CHADWICK: Michael Dukakis and John Kerry.

Mr. SIMON: Michael Dukakis and John Kerry, you know, Al Gore, and they were clearly knowledgeable. But the Republicans would always say, yeah, but you wouldn't want to have a beer with them. They don't understand you. They don't understand the American people. And even though our candidate - George W. Bush comes to mind - may not be an intellectual powerhouse, he understands real people.

And, in fact, there has been in American politics for a long time - you can go all the way back to Adlai Stevenson in the '50s is a prime example - an anti-intellectual fear in American politics, that intellectuals really didn't get it, and they shouldn't be put in high office. But the relative wonkiness of Obama and Joe Biden seemed more appealing to the relative unwonkiness of John McCain and especially Sarah Palin. And I think that helped removed the taint, really, of being smart.

CHADWICK: You're a old Chicago reporter, which is where President-elect Obama is now, at his home. You write in your bio, I'm going to be buried in Chicago when I'm gone, I can continue to participate in politics. I just wonder, are there Chicago lessons here? Does this seem like a Chicago thing to you at all?

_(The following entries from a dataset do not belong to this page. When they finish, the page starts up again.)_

Simulation summary

Crystal; Space group; System; Functional; Remark; Result
As2PbZn; No. 122; -; DFT-PBEsol; without LO-TO splitting; highest optical phonon frequency at Γ 236 cm⁻¹
Ni2CuGa; P4/mmm; -; DFT-PBEsol; -; "DOS within ~0.2 eV of EF 0.310 states/eV per atom; Voigt–Reuss–Hill shear modulus 84.44 GPa; isotropic Young's modulus in the Voigt–Reuss–Hill (VRH) scheme 221.0 GPa; stiffness matrix element C11 277.7 GPa; stiffness matrix element C12 130.8 GPa; stiffness matrix element C13 167.2 GPa"
BaCu2P2; P4/nmm; -; DFT-PBEsol; -; "stiffness matrix element C33 128.9 GPa; stiffness matrix element C44 76.80 GPa; Poisson's ratio (Voigt–Reuss–Hill average) 0.258; polycrystalline longitudinal sound velocity 5.034 km/s; S-wave velocity of the polycrystalline material 2.877 km/s; Debye temperature from elastic wave velocities 367.0 K"
CsAlH2; Cmcm; -; evGW0@r2SCAN; -; calculated Eg (direct) 2.059 eV
CHf2N; No. 59; -; MS0; doubtful: it includes the strain energy of another functional's geometry; E_f -1.44 eV/atom
HgS3Zn2; No. 160; -; DFT-r2SCAN; -; directional harmonic mean hole mass ⟨1/mh*⟩⁻¹ 0.415 m_0
Ba2Lu2AgAuSe2Te4; Amm2; -; PET-OMAD-S (machine-learned potential); -; lowest Γ-point phonon frequency excluding acoustic modes (imaginary reported as negative) 21.98 cm⁻¹
TiMo2; Fd-3m; -; DFT-PBEsol; -; "DOS within ~0.4 eV of EF 0.683 states/eV per atom; Voigt–Reuss–Hill shear modulus 67.14 GPa; isotropic Young's modulus in the Voigt–Reuss–Hill (VRH) scheme 181.9 GPa; stiffness matrix element C11 280.5 GPa; stiffness matrix element C12 172.4 GPa; stiffness matrix element C44 77.60 GPa"
Sn13C; I-4m2; -; DFT-HSE06; -; DOS within ~0.4 eV of EF 0.146 states/eV per atom
Ti4Co7Ni; P2/m; at 10 GPa; HSE03; -; DOS within ~0.4 eV of EF 0.937 states/eV per atom
L10 PtZn; -; -; DFT-r2SCAN; without LO-TO splitting; highest optical phonon frequency at Γ 194 cm⁻¹
AgCuSr2; No. 160; -; DFT-PBEsol; -; "stiffness matrix element C33 26.90 GPa; stiffness matrix element C44 7.22 GPa; intraband plasma frequency ωp (isotropic average) 3.883 eV; intraband plasma frequency ωp (E ∥ ab) 3.877 eV; directionally averaged resistivity–mean free path product 19.82 10⁻¹⁶ Ω m²; product of resistivity and electron mean free path in the ab plane 19.78 10⁻¹⁶ Ω m²"
CuPtZr4; No. 65; -; MACE-MPA-0 (machine-learned potential); -; "Voigt–Reuss–Hill shear modulus 54.57 GPa; isotropic Young's modulus in the Voigt–Reuss–Hill (VRH) scheme 145.3 GPa; Poisson's ratio (Voigt–Reuss–Hill average) 0.331; polycrystalline longitudinal sound velocity 4.977 km/s; S-wave velocity of the polycrystalline material 2.499 km/s; Debye temperature from elastic wave velocities 308.7 K"
Cs2Na2SeTe; P4mm; -; DFT-PBEsol; -; "lowest Γ-point phonon frequency excluding acoustic modes (imaginary reported as negative) 44.05 cm⁻¹; mean electronic dielectric constant ε∞ 4.378; isotropically averaged refractive index n(λ → ∞) 2.092; birefringence Δn (ne − no) -0.021"
InGaAl2Sb2As2; Cm; +1.2% uniaxial strain along [010]; DFT-r2SCAN; -; volume 27.4 A^3/atom
AlInZn; No. 129; -; PET-OMAD-S (machine-learned potential); -; volume 19.0 A^3/atom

Mr. SIMON: When I first interviewed Barack Obama, it was a few days before he announced for the presidency in February 2007. I interviewed him at his Senate office in Washington, and I said, you know, your opponents, Hillary Clinton's people and John McCain's people, are saying you're just not really tough enough for this. And he sat up in his chair, where he had been slouching, and said, you know, I come from Chicago politics. He says, I know how to fight a fight, and I'm no pushover.

And while President-elect Obama's campaign was never overwhelmingly negative, he ran some tough ads, and every time Senator McCain took a shot at him, Obama responded. You know, the nickname that had been given him was Obambi because people thought he was just this sort of doe-eyed character who wasn't - didn't really have a tough center. But, indeed, he did prove to have a tough center and a very disciplined attitude toward politics.

But the second part is, you can't underestimate how important it was him to have been an organizer. He was an organizer on the south side of Chicago. And at every - or almost every rally, from the earliest days of Iowa, Obama would name his local organizers from the stage. And he'd call them up, and he'd say, you know, I was an organizer. And its lousy pay, and it's hard work, but these are the people. And not just the upper staff people, but the people down in the trenches. They really can make the difference between victory and defeat.

CHADWICK: We're talking with Roger Simon. He's chief political columnist for One last thing, Roger. You've been covering politics for a long time. Many people say this is an extraordinary campaign, an extraordinary election season that we've had. Have you learned anything?

Mr. SIMON: Oh my gosh, I think we have all learned that this is a different country than the one we grew up in, even if you voted for Barack Obama or didn't. I mean, I don't think you could have gone to bed on election night or woken up the morning after and not felt a little better about your country, that history had been made.

That certainly, all the problems of America regarding race and prejudice had not been solved, and in fact, we may have only taken the first step, but you could just see it in the faces of Americans, see it in the faces of ordinary people, that a small step had been taken on a new day for this country. And that good feeling will doubtlessly fade, but right now, it's sort of a time to enjoy what could be a new era for American politics.

CHADWICK: Roger Simon of Roger, thanks for being with us again on Day to Day.

Mr. SIMON: Hey, thanks so much for having me.